Sunday, September 30, 2018

Review: The Stolen Bicycle

The Stolen Bicycle The Stolen Bicycle by Wu Ming-Yi
My rating: 5 of 5 stars

So, this book was longlisted for the Man Booker prize, and there was some controversy since Man Booker first listed the author as Taiwanese, then switched to Chinese (under pressure from Beijing), which made the author protest on his facebook page. Anyway, the book didn't make the shortlist, and I can't help thinking the whole China/Taiwan drama may have had something to do with it.

Regardless, this was an excellent book, although this may be partly because I love Taiwan, and this book is thoroughly Taiwanese. It delves deep into certain aspects of Taiwanese history that I otherwise would know nothing about. In the process you also get a more Japanese perspective of certain events in WW2.

It's certainly not a clean, straightforward narrative, but it branches out into many avenues. I won't say it gets sidetracked, since the narrator is always in pursuit of the same thing (the bicycle), but in doing so a lot of ground is covered.

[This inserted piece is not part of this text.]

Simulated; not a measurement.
{"material": "amorphous Al₂₉Ta₂₇Hf₂₅Si₁₉ oxide", "nominal_atomic_percent": {"Al": 9.7, "Hf": 8.36, "O": 66.56, "Si": 6.35, "Ta": 9.03}, "how_its_cells_were_made": "The learned potential PET-MAD-S 1.6 cooled 6 melts of about 98 atoms (starting temperature 4100 to 4500 K) at 90 to 99 K/ps, with its pressure corrected to DFT's, to 45% of their starting temperature, and then to 300 K in a few ps. VASP, in r²SCAN+rVV10 without spin, then relaxed each glass's atoms and volume at 0 K. Springs kept the hot anions from pairing. So fast a quench leaves more disorder than a real glass has, and the composition may really crystallise or unmix.", "cell": "Number 3 of 6. One cell's values scatter about the glass's.", "atoms_in_the_cell": {"Al": 9, "Hf": 8, "O": 64, "Si": 6, "Ta": 9}, "structure": {"method": "A learned potential's quench, last relaxed in r²SCAN+rVV10 by our DFT code.", "cubic_cell_side_angstrom": 10.919, "positions_angstrom": {"Al": [[5.09, 5.45, 1.95], [2.06, 4.69, 9.82], [3.29, 4.45, 3.88], [1.17, 8.74, 7.21], [1.55, 10.8, 1.61], [2.45, 0.02, 9.33], [9.38, 10.77, 7.04], [7.88, 10.01, 9.27], [4.92, 1.72, 2.94]], "Hf": [[4.37, 10.01, 5.27], [1.89, 8.15, 10.28], [0.26, 2.59, 8.08], [10.27, 1.87, 4.24], [4.11, 8.85, 1.79], [7.87, 4.84, 4.5], [8.21, 2.08, 9.53], [5.19, 2.22, 5.94]], "O": [[4.31, 2.96, 4.09], [3.0, 10.35, 2.49], [8.06, 9.67, 7.3], [0.43, 5.95, 2.37], [8.93, 0.95, 5.73], [2.2, 7.93, 1.52], [8.92, 1.37, 2.91], [0.96, 0.58, 4.23], [1.66, 1.06, 8.19], [4.22, 0.11, 9.65], [10.82, 7.57, 0.23], [9.45, 6.33, 9.19], [0.2, 9.74, 1.98], [7.32, 0.4, 10.4], [2.23, 6.38, 9.77], [7.27, 7.36, 7.72], [2.5, 9.3, 8.5], [9.2, 3.28, 5.16], [6.29, 9.18, 9.33], [9.12, 2.76, 7.66], [5.41, 7.2, 2.05], [9.07, 7.77, 5.84], [0.11, 10.19, 6.77], [3.69, 4.03, 9.83], [10.36, 2.34, 9.94], [7.95, 3.88, 2.8], [4.48, 3.79, 6.92], [4.26, 7.32, 7.67], [8.39, 5.11, 6.63], [8.84, 8.79, 10.0], [5.9, 4.91, 0.53], [5.32, 0.64, 4.35], [4.93, 9.97, 7.14], [2.39, 9.57, 5.9], [3.93, 8.46, 10.54], [4.55, 8.58, 3.86], [6.89, 3.17, 5.3], [3.5, 4.97, 2.26], [3.61, 5.72, 5.15], [6.17, 6.07, 5.71], [5.54, 10.09, 1.19], [9.1, 0.39, 8.68], [10.57, 3.51, 2.82], [5.88, 5.25, 3.53], [6.46, 1.82, 1.97], [3.41, 1.03, 5.96], [5.88, 5.4, 8.41], [10.89, 8.04, 3.96], [7.67, 4.11, 9.42], [0.46, 2.07, 6.13], [1.25, 4.14, 8.38], [6.53, 8.6, 5.37], [10.18, 5.62, 4.63], [6.0, 2.34, 9.98], [0.69, 7.3, 6.35], [1.04, 4.1, 0.25], [1.58, 4.25, 4.25], [7.85, 6.87, 3.68], [6.85, 1.79, 7.21], [0.88, 1.5, 1.45], [4.17, 1.55, 1.3], [0.3, 8.32, 8.82], [1.77, 10.35, 10.81], [8.7, 2.64, 0.69]], "Si": [[10.46, 7.17, 5.25], [0.31, 4.87, 3.53], [7.95, 2.42, 2.15], [8.17, 2.41, 6.28], [9.98, 7.76, 9.74], [7.69, 8.32, 6.49]], "Ta": [[6.07, 7.17, 3.95], [10.78, 2.87, 0.84], [7.92, 5.66, 8.26], [0.41, 7.91, 2.12], [4.62, 5.7, 6.68], [5.52, 4.15, 9.84], [4.63, 8.93, 8.7], [5.4, 0.7, 0.15], [1.6, 0.48, 5.98]]}}, "density": {"method": "The volume that VASP's r²SCAN+rVV10 gave after the learned potential's quench.", "known_error": "It was 4% from the measured density (root mean square) in 45 oxide glasses and dense films.", "g_per_cm3": 5.73}, "thermal_conductivity": {"method": "Calculated by the harmonic theory of Allen and Feldman, in r²SCAN+rVV10 without spin, by our plane-wave PAW DFT code. That relaxed the cell's atoms again at its volume, to 0.003 eV/Å, and found its force constants by perturbation theory, at 500 eV and Γ. They were interpolated to 4×4×4 wavevectors, with the long-ranged forces of the Born charges. A mode's diffusivity sums its couplings to the others by the heat flux, and we gave that sum's delta function a Gaussian's standard deviation of 1.3 meV, which is four spacings of the lower half of the modes. The modes have Bose–Einstein statistics, and the structure is frozen at every temperature. Anharmonicity, the long free paths of sound waves, any electrons' heat and a film's interfaces are left out.", "known_error": "It usually reads low, and it failed its check on films. For about 55 bulk oxide glasses at room temperature, it gave a median 0.8 of the measured value, and 0.65 to 1.1 for eight in ten. About a quarter of those were measured as diffusivities, which we multiplied by our own heat capacities. For 19 oxide and nitride films the median was 0.8 too, but that range was 0.5 to 1.6, and it predicted the changes between one laboratory's films no better than assuming none. In–Zn and In–Ga–Zn oxides read 0.45 to 0.75, and no oxide of Hf or Zr could be checked. Other temperatures are nearly unchecked, and the cold values can be much lower still, as Si₃N₄'s was at 100 K.", "cautions": ["Some of these results are doubtful; see the notes after them."], "at_300_k_w_per_m_k": 0.642, "along_x_y_and_z_at_300_k_w_per_m_k": [0.644, 0.637, 0.645], "by_temperature_w_per_m_k": {"100 K": 0.327, "150 K": 0.443, "200 K": 0.529, "250 K": 0.594, "300 K": 0.642, "400 K": 0.706, "500 K": 0.745, "600 K": 0.769}, "notes_on_the_results": {"cautions": ["In this cell, some interpolated modes away from Γ are imaginary, and are left out."]}}, "dielectric_response": {"method": "Perturbation theory in r²SCAN+rVV10 by our DFT code, on a shifted 2×2×2 mesh, with the ions' part from the harmonic modes at Γ. One soft mode can dominate that part in a cell.", "known_error": "These weren't themselves checked against measurements. In 356 oxide cells both constants were a median 2% above those of a method in VASP, whose static constant erred by about 25% against measured oxides. That one was 1.6 to 1.8 times too high for five of nine films with much La or Zr, and only 0.4 to 0.6 of the four highest measured constants, those of Nb₂O₅, SrTa₂O₆, LaLuO₃ and a bismuth borate.", "electronic_dielectric_constant": 3.28, "static_dielectric_constant": 10.0, "mean_born_charges_e": {"Al": 2.97, "Hf": 4.7, "O": -2.05, "Si": 3.55, "Ta": 5.09}}, "run_times": ["r²SCAN+rVV10 relaxation, perturbation theory with a field and Allen–Feldman sums in our DFT code (96 atoms): 529 s on 16 vCPUs (AMD EPYC)."]}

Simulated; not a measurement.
{"formula": "K3AcSb2Se6", "space_group": "C2/m", "property": "orbital make-up of the electronic states", "method": {"name": "r²SCAN+rVV10, with Löwdin's projections of the states", "program": "our DFT code", "known_error": "In our tests on 61 crystals, our DFT code and VASP agreed within 0.05 eV on a centre and 1 point on a share nine times in ten, but another choice of orbitals often changes a share by 10 to 60% of itself, and typically moves a centre by 0.1 eV, or by 0.3 for an early metal's d and 0.7 for a metal's p."}, "notes": ["Our DFT code projects the states on free atoms' orbitals, made orthogonal by Löwdin's method, and our own script averages over energy, so counts and shares are approximate.", "A shell's centre is the mean energy of the middle 80% of its filled states, over all its element's atoms, and its marks are the means around their 10% and 90% points. Its count includes its share of the bonds, so a formally empty shell has one too.", "Energies are from the valence-band top, and states are counted down to −12 eV, or −17 for K 3p, Ac 6d, Sb 5s, Sb 5p and Se 4p. A shell may have gaps between its marks, so its centre is a mean and needn't be a level. Weight in a distant band can pull a mark far out, and the centre too.", "The shares of the highest filled and the lowest empty state are means over any states that are degenerate with them. Those within 0.3 eV can differ, since a flatter band nearby can outweigh that state.", "The rest of the states lies in shells that aren't named, such as most elements' outer s, or in no orbital, as between the atoms. Most metals' empty p shells aren't projected on, so their neighbours' counts and shares take in part of that weight.", "The d shell of Ac is wide enough to take in part of the neighbours' states, so its weight in the filled states can be too high.", "The f shell of Ac is empty in the free atom, so its count is mixed in from other states, and its weight in the filled states depends much on the projection.", "These states are calculated without spin–orbit coupling, which would split Sb 5p and Se 4p.", "The remaining notes are on the crystal's structure and ground state.", "The gap in r²SCAN+rVV10 is typically 20 to 30% too narrow, by our tests.", "With spin–orbit coupling a gap in r²SCAN+rVV10 is usually too narrow, so it needn't be nearer the real one than the gap without."], "structure": {"cell": {"a": 7.457, "b": 12.929, "c": 8.015, "beta": 108.19}, "sites": [["K", "2a", 0, 0, 0], ["K", "4g", 0, 0.3359, 0], ["Ac", "2d", 0, 0.5, 0.5], ["Sb", "4h", 0, 0.1673, 0.5], ["Se", "4i", 0.2203, 0, 0.714], ["Se", "8j", 0.2473, 0.324, 0.7139]], "relaxed_in": "r²SCAN+rVV10", "starting_structure": "a calculated one from the Alexandria database"}, "values": {"filled_shells": {"K 3p": {"electrons_per_atom": 6.0, "centre_eV": -13.48, "lower_mark_eV": -13.6, "upper_mark_eV": -13.3}, "Ac 6d": {"electrons_per_atom": 1.8, "centre_eV": null, "lower_mark_eV": null, "upper_mark_eV": -0.5}, "Ac 5f": {"electrons_per_atom": 0.5, "centre_eV": -2.89, "lower_mark_eV": -11.1, "upper_mark_eV": -0.5}, "Sb 5s": {"electrons_per_atom": 2.0, "centre_eV": -7.67, "lower_mark_eV": -11.5, "upper_mark_eV": -0.2}, "Sb 5p": {"electrons_per_atom": 2.3, "centre_eV": null, "lower_mark_eV": null, "upper_mark_eV": -2.3}, "Se 4p": {"electrons_per_atom": 4.8, "centre_eV": -1.76, "lower_mark_eV": -3.9, "upper_mark_eV": -0.6}}, "shares_within_0.3_eV_of_the_valence_band_top_percent": {"Se 4p": 73, "Sb 5s": 17, "Ac 6d": 5, "Ac 5f": 2, "the rest": 3}, "shares_within_0.3_eV_of_the_conduction_band_bottom_percent": {"Sb 5p": 53, "Se 4p": 23, "Ac 6d": 2, "Ac 5f": 1, "the rest": 21}, "shares_of_the_highest_filled_state_percent": {"Se 4p": 77, "Sb 5s": 18, "Ac 5f": 2, "the rest": 3}, "shares_of_the_lowest_empty_state_percent": {"Sb 5p": 49, "Se 4p": 23, "Ac 5f": 1, "the rest": 26}}, "ground_state": {"method": "r²SCAN+rVV10", "program": "our DFT code", "energy_above_hull_meV_per_atom": 25, "magnetic_order": "none"}, "notes_on_the_results": {"notes": ["Part of Ac 6d lies far down, among the s bands, which pull its lower mark down to −12.2 eV, and can pull its centre too, which comes out at −3.63 eV, so neither is given as a value.", "Part of Sb 5p lies far down, among the s bands, which pull its lower mark down to −9.5 eV, and can pull its centre too, which comes out at −3.63 eV, so neither is given as a value.", "The highest energy at which K 3p holds most of the states is −13.39 eV, and the next band begins 0.25 eV above that."]}, "run_times": {"this_property": ["Our DFT code, r²SCAN+rVV10 single point with density of states (12 atoms, 4×4×4 k-mesh, 648-point k-mesh for the density of states): 75 s on 16 vCPUs (Intel Xeon)."]}}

There's quite a bit of interesting symbolism (holding onto peoples' waists while riding a bicycle behind them, to then being the person in front with someone holding on behind. Also the parallels between the inanimate bicycle and the animate elephant, and I'm sure there are plenty more I've missed).

The postscript is beautiful. And thanks to it I found my favorite Jonathan Franzen quote: "Fiction meant taking up whatever the world had abandoned by the road and making something beautiful out of it."

A pet peeve though: The Chinese transliteration was really weird. Most of it was done using Wade-Giles (who does that anymore?), but some seemed haphazard (Ssu-Chuan for Sichuan/Szechuan)? I do wish I could read this in the original Chinese though, since I heard his prose is very poetic. I think some of this comes across in translation, but I'm sure a lot of it is lost.

If you're going to read one work of contemporary Taiwanese fiction, this should probably be it.